Trouble in finding limit of a sequence of functions

Question

Let's consider the sequence of functions $\{f_n(x)\}$ defined as follows:
$f_n(x) = \begin{cases} 2n^2x, & \text{$0\le x \le \frac{1}{2n}$} \\ 2n-2n^2x, & \text{$\frac{1}{2n}\le x\le \frac{1}{n}$}\\ 0, & \frac{1}{n}\le x\le 1 \end{cases} \tag{1}$
Intuitively, it seems from (1) that as $n \to \infty, 1/n, 1/2n $ tend to $0$ hence eventually for large enough n, we end up with $f_n(x)=0$ for all $x \gt 0.$ I am trying to write a formal proof of it.
So I have to show that $\forall \epsilon \gt 0, \exists N$ such that for all $n \ge N$, $|f_n(x)-0|\lt \epsilon \tag{2}$
(2) should be correct for every definition of $f_n(x)$ in (1). If I take $f_n(x)=2n^2 x $ then clearly $|f_n(x)|=2n^2x\le n$, which can not be bounded by $\epsilon \implies \lim_{n\to \infty} f_n(x)$ does not exist. But the limit actually exists. How can I write a formal proof for $\lim_{n\to \infty} f_n(x)=0$?
════════════════
**BRIEF 1**.
For each statement, write yes or no according to whether it agrees with the question about the limit of a sequence of functions, and quote the words that decide it.
(a) The writer is trying to produce a formal proof.
(b) Statement (2) should be correct for only one of the definitions of $f_n(x)$ in (1).
(c) The limit actually exists.
**BRIEF 2**.
Answer these from the question about the limit of a sequence of functions, marking your answers the same way.
(a) Which expression defines $f_n(x)$ when $\frac{1}{2n}\le x\le \frac{1}{n}$?
(b) For which $x$ does it intuitively seem that we end up with $f_n(x)=0$ for large enough n?
(c) When $f_n(x)=2n^2 x$ is taken, what upper bound is given for $|f_n(x)|$?
════════════════
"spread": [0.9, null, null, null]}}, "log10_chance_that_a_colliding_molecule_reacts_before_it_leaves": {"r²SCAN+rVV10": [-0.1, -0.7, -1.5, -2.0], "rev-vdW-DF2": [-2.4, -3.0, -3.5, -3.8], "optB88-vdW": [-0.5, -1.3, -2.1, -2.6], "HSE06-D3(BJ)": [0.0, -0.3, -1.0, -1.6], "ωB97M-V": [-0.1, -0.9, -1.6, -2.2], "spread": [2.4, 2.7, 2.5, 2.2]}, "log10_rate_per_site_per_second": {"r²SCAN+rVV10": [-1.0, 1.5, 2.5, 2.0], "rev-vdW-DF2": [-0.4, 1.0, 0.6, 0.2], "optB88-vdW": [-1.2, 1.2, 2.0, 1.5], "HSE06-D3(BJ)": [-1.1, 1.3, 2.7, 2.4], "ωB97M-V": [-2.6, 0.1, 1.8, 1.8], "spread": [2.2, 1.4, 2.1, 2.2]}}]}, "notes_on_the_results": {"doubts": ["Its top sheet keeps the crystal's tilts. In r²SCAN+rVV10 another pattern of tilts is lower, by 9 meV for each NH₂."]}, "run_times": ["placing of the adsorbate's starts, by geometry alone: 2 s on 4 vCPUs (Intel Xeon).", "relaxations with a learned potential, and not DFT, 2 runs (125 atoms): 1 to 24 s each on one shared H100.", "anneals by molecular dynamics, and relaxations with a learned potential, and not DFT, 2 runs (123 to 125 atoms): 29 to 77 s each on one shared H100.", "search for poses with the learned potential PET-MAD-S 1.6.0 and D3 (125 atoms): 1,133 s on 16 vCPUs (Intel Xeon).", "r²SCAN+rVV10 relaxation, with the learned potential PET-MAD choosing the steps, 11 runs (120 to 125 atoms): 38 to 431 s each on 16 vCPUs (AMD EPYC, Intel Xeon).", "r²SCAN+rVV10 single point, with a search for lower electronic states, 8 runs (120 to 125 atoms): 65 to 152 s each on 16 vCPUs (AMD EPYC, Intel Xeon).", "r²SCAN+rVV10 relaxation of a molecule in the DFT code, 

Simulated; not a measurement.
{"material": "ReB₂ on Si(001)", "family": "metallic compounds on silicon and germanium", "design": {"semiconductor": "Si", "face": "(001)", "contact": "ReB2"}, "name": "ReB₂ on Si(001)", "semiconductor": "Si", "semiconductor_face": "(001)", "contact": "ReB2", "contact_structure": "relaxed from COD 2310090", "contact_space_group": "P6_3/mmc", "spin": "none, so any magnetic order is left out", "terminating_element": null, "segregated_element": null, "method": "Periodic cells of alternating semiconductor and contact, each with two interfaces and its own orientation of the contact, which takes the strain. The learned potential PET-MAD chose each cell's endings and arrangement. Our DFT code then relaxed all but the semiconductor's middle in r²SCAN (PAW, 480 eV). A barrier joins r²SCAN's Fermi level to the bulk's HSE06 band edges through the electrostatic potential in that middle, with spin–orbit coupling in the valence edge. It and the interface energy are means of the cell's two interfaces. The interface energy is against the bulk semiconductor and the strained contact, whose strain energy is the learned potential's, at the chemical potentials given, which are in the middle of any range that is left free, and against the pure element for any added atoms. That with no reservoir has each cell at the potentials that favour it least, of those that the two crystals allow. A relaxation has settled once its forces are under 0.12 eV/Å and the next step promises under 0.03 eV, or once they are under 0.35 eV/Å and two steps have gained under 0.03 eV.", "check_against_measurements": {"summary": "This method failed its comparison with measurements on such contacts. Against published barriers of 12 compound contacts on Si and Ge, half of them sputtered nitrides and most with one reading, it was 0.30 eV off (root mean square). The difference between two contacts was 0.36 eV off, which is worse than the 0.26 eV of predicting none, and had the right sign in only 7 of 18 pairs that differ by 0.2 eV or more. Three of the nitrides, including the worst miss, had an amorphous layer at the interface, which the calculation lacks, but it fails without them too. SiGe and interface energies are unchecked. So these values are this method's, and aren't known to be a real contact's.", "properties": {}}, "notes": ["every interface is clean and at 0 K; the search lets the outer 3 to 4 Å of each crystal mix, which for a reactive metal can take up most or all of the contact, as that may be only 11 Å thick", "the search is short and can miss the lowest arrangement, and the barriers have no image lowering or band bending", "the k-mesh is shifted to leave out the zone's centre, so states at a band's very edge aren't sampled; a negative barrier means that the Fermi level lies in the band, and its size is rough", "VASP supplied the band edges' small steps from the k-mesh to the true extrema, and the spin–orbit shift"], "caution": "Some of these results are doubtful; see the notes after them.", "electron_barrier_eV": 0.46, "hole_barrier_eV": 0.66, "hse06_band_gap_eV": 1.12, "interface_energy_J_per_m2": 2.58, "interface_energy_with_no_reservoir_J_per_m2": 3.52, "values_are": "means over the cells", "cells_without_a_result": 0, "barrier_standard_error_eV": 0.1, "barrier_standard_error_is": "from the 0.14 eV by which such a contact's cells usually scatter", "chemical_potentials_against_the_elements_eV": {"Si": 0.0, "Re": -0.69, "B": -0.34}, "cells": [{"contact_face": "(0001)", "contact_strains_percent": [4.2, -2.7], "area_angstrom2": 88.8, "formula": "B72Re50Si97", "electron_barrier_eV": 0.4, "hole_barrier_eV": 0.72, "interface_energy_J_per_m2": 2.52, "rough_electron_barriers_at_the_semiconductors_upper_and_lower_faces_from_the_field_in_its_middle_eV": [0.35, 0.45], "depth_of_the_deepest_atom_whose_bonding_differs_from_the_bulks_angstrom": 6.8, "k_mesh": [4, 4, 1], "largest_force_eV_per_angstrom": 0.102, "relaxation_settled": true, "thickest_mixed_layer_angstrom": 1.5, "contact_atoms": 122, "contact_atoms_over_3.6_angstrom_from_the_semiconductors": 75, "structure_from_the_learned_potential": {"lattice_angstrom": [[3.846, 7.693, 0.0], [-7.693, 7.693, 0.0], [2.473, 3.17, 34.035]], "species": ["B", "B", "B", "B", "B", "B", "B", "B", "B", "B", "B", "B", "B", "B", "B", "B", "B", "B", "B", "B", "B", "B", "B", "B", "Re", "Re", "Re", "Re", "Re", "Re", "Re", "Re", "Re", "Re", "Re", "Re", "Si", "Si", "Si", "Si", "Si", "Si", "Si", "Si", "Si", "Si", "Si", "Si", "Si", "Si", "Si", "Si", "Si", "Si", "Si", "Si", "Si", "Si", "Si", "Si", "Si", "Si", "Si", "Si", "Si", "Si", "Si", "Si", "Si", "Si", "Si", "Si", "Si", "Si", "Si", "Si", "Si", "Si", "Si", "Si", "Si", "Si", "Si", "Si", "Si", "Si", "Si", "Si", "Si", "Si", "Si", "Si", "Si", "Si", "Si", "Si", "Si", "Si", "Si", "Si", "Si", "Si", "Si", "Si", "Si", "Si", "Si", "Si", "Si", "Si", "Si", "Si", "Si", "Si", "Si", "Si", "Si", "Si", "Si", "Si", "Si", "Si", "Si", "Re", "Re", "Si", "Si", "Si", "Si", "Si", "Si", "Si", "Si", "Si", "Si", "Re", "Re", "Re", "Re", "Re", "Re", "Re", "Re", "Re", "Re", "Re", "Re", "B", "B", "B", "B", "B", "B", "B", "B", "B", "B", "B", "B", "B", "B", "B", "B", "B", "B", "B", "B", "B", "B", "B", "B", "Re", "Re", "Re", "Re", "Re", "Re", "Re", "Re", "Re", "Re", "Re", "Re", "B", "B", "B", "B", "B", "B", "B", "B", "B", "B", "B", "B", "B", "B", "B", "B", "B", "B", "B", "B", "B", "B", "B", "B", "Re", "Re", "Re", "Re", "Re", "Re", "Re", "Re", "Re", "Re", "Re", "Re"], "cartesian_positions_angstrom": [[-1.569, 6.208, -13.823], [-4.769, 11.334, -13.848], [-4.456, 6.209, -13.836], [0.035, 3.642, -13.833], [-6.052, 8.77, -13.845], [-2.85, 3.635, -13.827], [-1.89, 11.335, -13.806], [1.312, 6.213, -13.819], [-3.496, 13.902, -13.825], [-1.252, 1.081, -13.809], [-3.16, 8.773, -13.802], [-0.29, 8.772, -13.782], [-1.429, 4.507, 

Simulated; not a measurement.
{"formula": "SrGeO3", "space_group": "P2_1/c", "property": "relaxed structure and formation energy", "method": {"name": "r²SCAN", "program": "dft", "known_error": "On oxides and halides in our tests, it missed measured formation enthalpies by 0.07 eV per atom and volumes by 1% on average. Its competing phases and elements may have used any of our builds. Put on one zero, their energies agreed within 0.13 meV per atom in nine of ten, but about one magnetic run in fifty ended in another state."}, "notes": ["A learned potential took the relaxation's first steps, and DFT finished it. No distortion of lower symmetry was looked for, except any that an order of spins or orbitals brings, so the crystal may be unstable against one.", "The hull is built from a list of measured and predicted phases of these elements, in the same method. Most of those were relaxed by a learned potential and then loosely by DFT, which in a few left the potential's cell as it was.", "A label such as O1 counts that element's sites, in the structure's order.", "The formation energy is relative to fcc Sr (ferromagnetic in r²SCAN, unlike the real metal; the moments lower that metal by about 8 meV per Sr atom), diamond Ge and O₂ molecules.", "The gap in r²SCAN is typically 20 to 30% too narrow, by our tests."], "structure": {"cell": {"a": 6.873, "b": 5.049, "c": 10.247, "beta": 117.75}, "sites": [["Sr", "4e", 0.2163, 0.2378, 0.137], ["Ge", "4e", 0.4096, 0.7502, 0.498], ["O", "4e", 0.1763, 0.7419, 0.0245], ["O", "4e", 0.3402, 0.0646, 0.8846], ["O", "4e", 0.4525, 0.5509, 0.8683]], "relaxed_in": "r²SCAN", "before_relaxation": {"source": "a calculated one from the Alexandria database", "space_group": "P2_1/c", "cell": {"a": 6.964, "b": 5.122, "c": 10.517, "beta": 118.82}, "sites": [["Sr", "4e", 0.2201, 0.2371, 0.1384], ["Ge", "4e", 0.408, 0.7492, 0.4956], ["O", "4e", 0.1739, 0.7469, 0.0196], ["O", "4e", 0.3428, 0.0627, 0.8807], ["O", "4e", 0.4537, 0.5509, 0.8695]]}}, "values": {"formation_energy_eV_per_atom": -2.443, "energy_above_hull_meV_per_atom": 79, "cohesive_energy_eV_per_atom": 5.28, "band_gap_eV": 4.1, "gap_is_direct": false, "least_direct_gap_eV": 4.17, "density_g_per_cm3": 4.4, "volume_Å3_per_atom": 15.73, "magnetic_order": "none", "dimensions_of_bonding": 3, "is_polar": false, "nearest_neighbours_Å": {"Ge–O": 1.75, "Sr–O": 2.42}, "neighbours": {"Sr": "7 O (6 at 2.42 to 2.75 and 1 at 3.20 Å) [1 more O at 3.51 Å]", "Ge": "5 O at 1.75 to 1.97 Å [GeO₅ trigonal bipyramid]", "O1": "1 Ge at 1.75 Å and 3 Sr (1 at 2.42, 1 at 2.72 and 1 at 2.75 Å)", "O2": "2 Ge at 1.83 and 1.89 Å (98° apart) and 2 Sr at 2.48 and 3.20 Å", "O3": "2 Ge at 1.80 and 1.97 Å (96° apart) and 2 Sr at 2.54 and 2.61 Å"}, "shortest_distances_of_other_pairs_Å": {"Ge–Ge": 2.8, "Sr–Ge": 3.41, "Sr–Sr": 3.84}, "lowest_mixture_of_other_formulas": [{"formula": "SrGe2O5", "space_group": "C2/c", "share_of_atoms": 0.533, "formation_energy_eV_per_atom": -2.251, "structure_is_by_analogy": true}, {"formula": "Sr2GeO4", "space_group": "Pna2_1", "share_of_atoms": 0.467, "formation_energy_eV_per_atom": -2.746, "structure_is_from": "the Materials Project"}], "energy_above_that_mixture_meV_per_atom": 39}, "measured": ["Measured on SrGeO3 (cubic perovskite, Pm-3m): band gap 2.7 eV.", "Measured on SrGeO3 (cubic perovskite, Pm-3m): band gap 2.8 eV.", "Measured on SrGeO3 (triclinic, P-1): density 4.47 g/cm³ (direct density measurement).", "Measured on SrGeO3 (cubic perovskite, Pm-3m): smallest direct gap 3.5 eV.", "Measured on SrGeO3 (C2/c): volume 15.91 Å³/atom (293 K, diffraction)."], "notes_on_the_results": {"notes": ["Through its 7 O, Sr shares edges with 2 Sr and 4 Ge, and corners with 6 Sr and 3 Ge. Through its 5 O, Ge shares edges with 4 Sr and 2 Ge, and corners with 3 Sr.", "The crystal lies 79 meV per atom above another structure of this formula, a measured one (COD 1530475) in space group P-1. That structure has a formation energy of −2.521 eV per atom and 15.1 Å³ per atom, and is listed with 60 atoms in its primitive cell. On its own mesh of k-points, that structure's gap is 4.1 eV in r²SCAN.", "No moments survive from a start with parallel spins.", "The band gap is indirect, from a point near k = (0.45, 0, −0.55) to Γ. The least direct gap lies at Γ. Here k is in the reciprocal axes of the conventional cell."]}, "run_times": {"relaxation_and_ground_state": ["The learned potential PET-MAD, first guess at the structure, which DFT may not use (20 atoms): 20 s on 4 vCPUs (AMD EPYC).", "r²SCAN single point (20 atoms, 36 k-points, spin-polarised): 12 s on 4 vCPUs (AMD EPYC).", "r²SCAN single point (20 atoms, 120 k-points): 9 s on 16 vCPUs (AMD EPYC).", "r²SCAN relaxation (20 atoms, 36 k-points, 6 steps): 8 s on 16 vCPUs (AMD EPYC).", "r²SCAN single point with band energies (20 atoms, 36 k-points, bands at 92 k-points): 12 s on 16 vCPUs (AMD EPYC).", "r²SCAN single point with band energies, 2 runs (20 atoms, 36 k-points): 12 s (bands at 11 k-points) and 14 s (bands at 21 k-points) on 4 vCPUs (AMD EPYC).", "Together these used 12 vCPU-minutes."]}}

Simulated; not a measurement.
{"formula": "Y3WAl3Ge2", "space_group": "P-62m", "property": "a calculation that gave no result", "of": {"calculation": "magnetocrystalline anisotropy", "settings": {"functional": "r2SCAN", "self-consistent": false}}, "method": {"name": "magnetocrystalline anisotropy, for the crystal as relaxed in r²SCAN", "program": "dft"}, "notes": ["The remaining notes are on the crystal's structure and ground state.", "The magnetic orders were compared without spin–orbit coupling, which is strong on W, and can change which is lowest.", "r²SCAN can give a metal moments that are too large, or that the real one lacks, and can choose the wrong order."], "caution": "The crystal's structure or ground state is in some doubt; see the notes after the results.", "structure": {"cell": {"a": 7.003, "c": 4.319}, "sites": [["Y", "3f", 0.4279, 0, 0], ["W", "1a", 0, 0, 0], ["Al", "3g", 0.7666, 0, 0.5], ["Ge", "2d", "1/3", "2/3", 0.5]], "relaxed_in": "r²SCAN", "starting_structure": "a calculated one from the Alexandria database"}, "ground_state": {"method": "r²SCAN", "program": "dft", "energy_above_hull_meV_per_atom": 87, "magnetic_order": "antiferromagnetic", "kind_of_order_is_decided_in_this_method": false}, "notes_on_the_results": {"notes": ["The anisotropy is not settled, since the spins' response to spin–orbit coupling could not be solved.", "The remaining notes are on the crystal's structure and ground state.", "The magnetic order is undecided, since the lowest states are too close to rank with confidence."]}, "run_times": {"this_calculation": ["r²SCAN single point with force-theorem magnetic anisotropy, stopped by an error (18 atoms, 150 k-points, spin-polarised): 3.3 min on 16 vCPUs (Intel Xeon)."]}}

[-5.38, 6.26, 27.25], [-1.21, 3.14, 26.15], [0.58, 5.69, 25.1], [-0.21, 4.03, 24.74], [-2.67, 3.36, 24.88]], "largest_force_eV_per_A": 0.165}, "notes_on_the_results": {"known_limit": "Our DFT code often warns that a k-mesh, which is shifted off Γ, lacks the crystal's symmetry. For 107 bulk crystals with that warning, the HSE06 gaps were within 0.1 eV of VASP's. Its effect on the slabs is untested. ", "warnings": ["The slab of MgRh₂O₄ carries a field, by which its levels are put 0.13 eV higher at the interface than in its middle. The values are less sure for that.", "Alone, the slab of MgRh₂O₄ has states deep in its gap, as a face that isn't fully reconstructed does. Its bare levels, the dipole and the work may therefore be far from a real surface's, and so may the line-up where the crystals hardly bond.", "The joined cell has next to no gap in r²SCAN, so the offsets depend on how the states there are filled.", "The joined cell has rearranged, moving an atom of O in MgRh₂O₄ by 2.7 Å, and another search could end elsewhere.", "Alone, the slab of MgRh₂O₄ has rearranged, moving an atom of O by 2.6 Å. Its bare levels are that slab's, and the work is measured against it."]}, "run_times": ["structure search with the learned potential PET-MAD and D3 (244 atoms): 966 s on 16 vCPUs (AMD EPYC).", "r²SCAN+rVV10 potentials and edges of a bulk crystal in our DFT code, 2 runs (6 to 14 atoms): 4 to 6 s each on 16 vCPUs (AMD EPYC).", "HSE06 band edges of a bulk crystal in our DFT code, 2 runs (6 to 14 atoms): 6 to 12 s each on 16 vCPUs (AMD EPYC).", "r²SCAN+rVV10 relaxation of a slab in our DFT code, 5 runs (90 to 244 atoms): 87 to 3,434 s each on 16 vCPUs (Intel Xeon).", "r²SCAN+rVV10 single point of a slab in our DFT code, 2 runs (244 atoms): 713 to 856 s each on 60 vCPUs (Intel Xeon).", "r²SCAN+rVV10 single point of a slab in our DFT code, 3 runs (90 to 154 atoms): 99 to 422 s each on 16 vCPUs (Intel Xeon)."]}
════════════════
**EXERCISE RESULT 1**.
(a) Yes: "I am trying to write a formal proof of it."
(b) No: "(2) should be correct for every definition of $f_n(x)$ in (1)."
(c) Yes: "But the limit actually exists."

**EXERCISE RESULT 2**.
(a) $2n-2n^2x$
(b) All $x \gt 0$
(c) $n$